EXCERPT PROVIDED:
As far as we know the White House Honey Brown Ale is the first alcohol brewed or distilled on the White House grounds. George Washington brewed beer and distilled whiskey at Mount Vernon and Thomas Jefferson made wine but there's no evidence that any beer has been brewed in the White House. (Although we do know there was some drinking during prohibition…)
Since our first batch of White House Honey Brown Ale, we've added the Honey Porter and have gone even further to add a Honey Blonde this past summer. Like many home brewers who add secret ingredients to make their beer unique, all of our brews have honey that we tapped from the first ever bee-hive on the South Lawn. The honey gives the beer a rich aroma and a nice finish but it doesn't sweeten it.
Also in the article is a YouTube video describing the brewing process:
They make beer the same way I do! Only difference is that my primary fermentation is still in plastic Ale Pails instead of glass. But I saw a few of those in the cellar. And for those who think they have a beef about "tax dollars being spent to make beer," the only stuff I saw that wouldn't already have been in the kitchen was a hydrometer, siphon, bottling wand, capper and some caps. Plus the Ale Pails and maybe some glass water cooler bottles. Maybe $100-200 that we've already been told came out of the President's pocket.
Without all the ado out of the way, here are the two recipes to be released:
White House Honey Porter
- 2 (3.3 lb) cans light unhopped malt extract
- 3/4 lb Munich Malt (cracked)
- 1 lb crystal 20 malt (cracked)
- 6 oz black malt (cracked)
- 3 oz chocolate malt (cracked)

TASK ITEM A:
List every ingredient that the excerpt on White House beer gives under "White House Honey Porter", together with its amount.
TASK ITEM B:
Answer these questions from the excerpt on White House beer, marking the answers the same way.
(i) What did Thomas Jefferson make?
(ii) On which lawn was the bee-hive that supplied the honey?
(iii) What kind of container does the writer still use for primary fermentation?

MATERIAL PROVIDED:
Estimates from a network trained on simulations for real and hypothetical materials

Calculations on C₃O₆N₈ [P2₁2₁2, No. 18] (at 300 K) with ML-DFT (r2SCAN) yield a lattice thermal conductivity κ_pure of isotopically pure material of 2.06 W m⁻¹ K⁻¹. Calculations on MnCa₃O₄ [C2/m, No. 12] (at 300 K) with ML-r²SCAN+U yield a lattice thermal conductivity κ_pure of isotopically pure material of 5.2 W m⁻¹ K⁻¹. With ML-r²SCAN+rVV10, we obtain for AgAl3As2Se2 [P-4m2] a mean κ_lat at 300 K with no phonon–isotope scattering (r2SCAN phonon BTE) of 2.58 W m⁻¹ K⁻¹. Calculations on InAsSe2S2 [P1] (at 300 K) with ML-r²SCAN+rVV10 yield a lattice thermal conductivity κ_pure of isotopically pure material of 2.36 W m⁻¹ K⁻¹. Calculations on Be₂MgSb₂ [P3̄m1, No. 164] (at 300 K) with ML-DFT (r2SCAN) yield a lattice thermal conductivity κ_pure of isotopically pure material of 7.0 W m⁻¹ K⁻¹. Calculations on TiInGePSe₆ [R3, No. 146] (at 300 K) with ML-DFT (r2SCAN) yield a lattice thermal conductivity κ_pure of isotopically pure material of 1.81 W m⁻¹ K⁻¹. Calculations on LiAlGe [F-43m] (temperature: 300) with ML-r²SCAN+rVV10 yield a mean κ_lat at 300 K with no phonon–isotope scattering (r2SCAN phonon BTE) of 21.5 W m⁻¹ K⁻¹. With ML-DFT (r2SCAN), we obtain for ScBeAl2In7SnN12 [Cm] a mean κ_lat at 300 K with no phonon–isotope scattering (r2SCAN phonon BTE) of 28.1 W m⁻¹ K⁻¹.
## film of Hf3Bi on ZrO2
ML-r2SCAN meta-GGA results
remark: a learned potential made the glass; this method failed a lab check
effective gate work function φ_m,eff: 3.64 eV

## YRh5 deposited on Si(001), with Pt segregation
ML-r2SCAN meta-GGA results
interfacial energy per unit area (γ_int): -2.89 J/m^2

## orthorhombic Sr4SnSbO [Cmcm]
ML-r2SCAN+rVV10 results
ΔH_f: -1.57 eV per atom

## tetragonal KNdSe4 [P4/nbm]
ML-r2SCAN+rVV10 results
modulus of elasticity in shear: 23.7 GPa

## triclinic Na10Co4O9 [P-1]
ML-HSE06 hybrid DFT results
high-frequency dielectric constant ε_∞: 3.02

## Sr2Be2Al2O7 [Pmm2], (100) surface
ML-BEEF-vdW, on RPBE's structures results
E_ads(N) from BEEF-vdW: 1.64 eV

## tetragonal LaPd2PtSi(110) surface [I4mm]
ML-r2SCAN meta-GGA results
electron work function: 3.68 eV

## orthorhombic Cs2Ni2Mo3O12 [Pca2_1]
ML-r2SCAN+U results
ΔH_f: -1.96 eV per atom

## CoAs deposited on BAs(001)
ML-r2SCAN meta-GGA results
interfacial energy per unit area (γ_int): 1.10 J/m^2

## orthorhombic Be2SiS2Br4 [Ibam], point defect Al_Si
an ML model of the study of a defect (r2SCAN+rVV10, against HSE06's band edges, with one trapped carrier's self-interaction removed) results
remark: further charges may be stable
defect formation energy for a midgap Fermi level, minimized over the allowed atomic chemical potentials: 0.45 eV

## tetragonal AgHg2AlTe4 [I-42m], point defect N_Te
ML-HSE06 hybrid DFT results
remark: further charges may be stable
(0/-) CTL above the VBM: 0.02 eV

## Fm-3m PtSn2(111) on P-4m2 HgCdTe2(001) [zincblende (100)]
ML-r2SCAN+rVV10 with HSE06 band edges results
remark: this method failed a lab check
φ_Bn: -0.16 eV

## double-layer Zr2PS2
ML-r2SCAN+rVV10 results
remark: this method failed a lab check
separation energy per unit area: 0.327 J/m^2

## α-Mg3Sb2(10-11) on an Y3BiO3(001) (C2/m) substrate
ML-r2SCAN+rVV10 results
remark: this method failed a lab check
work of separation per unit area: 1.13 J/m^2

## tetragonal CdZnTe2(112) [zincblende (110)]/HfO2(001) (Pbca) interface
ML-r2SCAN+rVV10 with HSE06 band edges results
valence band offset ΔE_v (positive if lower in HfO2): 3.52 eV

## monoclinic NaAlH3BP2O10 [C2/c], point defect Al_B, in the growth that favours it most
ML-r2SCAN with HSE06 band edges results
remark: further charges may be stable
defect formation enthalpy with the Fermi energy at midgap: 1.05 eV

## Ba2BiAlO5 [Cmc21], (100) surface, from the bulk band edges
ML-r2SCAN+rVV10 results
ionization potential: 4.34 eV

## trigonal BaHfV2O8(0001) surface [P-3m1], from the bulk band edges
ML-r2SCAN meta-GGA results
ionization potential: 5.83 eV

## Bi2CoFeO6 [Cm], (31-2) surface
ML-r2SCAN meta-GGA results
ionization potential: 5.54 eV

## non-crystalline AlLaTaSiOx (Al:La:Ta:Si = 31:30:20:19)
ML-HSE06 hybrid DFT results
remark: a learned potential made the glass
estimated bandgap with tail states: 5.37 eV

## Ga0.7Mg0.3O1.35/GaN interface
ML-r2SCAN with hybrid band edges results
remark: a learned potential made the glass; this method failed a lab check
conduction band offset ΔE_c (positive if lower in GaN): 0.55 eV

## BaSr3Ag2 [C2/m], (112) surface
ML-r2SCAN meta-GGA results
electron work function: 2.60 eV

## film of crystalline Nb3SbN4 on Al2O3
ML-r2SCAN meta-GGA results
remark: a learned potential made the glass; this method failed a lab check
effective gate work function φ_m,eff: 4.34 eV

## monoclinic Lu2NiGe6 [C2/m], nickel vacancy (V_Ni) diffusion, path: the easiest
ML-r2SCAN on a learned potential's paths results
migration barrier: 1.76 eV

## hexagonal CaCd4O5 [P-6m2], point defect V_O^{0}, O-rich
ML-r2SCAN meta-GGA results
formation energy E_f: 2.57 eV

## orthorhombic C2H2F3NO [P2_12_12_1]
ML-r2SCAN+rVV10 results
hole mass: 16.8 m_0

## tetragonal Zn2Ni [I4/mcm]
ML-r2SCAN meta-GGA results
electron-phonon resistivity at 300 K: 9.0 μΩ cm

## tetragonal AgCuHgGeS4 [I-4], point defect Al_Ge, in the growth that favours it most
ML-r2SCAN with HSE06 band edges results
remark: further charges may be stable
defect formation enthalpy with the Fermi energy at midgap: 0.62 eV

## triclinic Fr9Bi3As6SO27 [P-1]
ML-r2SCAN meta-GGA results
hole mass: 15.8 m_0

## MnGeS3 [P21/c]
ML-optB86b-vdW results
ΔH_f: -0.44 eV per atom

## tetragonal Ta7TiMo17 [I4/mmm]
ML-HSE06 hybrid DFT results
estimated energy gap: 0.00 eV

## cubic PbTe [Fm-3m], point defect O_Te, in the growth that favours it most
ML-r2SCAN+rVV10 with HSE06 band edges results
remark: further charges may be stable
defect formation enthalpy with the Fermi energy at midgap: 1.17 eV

==

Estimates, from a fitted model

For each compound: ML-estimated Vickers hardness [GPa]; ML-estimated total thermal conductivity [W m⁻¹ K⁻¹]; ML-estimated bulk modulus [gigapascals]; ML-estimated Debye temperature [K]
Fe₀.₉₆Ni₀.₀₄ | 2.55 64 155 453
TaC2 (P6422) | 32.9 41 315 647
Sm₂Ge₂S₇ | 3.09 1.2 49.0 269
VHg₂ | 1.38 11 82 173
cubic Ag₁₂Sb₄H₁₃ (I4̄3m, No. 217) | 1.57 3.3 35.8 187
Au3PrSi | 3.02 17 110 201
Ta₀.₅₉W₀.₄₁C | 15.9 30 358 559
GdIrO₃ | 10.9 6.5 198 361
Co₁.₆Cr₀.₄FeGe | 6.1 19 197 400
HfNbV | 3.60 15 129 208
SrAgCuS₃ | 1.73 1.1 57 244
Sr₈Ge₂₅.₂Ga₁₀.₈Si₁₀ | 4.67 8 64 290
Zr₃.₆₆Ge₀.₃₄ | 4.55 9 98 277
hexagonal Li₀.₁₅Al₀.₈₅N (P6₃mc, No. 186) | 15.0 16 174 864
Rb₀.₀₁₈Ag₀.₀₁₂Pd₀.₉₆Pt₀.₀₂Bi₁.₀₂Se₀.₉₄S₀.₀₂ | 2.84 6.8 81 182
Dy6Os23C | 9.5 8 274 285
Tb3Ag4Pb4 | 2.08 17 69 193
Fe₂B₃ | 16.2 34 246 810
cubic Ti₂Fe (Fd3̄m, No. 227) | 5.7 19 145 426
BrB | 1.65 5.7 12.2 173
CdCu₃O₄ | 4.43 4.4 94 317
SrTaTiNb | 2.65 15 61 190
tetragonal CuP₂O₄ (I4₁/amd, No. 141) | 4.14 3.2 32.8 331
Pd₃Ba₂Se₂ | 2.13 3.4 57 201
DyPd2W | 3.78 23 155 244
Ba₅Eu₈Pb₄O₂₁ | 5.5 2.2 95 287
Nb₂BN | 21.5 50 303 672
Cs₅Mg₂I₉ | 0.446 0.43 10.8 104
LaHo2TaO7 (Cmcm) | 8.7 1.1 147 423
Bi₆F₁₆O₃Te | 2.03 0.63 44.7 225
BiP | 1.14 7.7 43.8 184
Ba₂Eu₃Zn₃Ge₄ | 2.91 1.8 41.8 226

==

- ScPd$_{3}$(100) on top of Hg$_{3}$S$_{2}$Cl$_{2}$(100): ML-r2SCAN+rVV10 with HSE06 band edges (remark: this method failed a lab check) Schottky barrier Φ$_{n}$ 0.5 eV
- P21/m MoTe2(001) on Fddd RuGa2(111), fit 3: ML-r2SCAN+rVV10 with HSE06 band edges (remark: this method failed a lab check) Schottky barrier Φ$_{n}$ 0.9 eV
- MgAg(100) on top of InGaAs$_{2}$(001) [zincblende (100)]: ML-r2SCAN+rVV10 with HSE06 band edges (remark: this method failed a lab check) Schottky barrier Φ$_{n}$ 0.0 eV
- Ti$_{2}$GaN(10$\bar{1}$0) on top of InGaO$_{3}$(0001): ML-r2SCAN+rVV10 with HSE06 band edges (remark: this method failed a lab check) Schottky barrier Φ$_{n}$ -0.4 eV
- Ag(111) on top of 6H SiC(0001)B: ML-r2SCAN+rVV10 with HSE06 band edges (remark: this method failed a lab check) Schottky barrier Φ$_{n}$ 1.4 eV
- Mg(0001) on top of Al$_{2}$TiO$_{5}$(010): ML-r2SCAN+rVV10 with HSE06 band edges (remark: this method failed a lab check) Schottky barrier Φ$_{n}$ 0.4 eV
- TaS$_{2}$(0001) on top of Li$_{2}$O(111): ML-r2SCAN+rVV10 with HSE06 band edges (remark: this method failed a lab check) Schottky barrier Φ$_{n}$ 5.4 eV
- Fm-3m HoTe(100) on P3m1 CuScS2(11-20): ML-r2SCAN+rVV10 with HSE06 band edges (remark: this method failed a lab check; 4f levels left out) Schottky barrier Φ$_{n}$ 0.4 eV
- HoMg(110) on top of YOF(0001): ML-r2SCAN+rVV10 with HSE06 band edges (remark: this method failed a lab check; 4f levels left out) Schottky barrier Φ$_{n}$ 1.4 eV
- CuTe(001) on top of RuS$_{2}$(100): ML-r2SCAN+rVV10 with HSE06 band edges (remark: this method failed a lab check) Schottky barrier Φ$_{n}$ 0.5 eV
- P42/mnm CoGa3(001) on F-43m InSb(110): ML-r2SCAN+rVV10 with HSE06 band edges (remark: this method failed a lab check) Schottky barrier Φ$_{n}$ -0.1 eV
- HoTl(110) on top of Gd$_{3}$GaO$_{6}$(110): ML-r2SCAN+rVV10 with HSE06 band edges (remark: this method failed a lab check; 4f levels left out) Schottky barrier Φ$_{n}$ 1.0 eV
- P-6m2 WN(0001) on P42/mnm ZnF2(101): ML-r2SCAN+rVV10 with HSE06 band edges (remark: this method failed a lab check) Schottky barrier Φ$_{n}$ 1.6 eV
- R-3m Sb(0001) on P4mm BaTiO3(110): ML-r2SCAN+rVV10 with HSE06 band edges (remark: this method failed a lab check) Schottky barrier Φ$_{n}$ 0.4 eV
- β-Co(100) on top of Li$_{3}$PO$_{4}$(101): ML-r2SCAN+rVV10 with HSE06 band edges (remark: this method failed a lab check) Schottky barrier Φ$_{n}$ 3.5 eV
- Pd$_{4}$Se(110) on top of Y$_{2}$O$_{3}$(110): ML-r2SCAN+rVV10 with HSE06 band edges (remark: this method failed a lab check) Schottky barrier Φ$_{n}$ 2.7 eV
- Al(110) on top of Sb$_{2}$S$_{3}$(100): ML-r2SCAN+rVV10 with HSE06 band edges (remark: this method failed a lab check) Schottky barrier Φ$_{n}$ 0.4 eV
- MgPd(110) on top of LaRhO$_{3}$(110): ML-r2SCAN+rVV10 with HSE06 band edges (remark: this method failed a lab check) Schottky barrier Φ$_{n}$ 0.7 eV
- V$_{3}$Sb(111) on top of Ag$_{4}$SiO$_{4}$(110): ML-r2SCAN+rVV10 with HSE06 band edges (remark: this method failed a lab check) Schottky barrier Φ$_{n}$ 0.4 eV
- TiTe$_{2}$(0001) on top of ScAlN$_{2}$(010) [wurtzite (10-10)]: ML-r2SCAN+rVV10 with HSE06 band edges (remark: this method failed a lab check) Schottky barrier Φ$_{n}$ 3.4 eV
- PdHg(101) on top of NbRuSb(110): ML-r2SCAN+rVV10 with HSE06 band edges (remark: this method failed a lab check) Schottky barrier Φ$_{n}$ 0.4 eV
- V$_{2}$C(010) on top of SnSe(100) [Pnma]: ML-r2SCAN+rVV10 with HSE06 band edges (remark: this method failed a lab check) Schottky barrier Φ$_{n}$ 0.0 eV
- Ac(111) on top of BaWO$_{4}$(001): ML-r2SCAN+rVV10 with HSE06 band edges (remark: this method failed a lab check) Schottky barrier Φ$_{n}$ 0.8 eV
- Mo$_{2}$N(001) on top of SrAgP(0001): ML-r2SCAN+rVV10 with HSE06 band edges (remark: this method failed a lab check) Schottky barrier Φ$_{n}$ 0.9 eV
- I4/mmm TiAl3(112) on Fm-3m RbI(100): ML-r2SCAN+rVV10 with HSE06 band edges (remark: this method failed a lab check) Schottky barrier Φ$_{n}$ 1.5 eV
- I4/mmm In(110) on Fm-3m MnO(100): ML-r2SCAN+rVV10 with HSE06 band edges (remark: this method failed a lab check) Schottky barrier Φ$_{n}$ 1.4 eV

ANSWER SPACE A:
- 2 (3.3 lb) cans light unhopped malt extract
- 3/4 lb Munich Malt (cracked)
- 1 lb crystal 20 malt (cracked)
- 6 oz black malt (cracked)
- 3 oz chocolate malt (cracked)

ANSWER SPACE B:
(i) Wine
(ii) The South Lawn
(iii) Plastic Ale Pails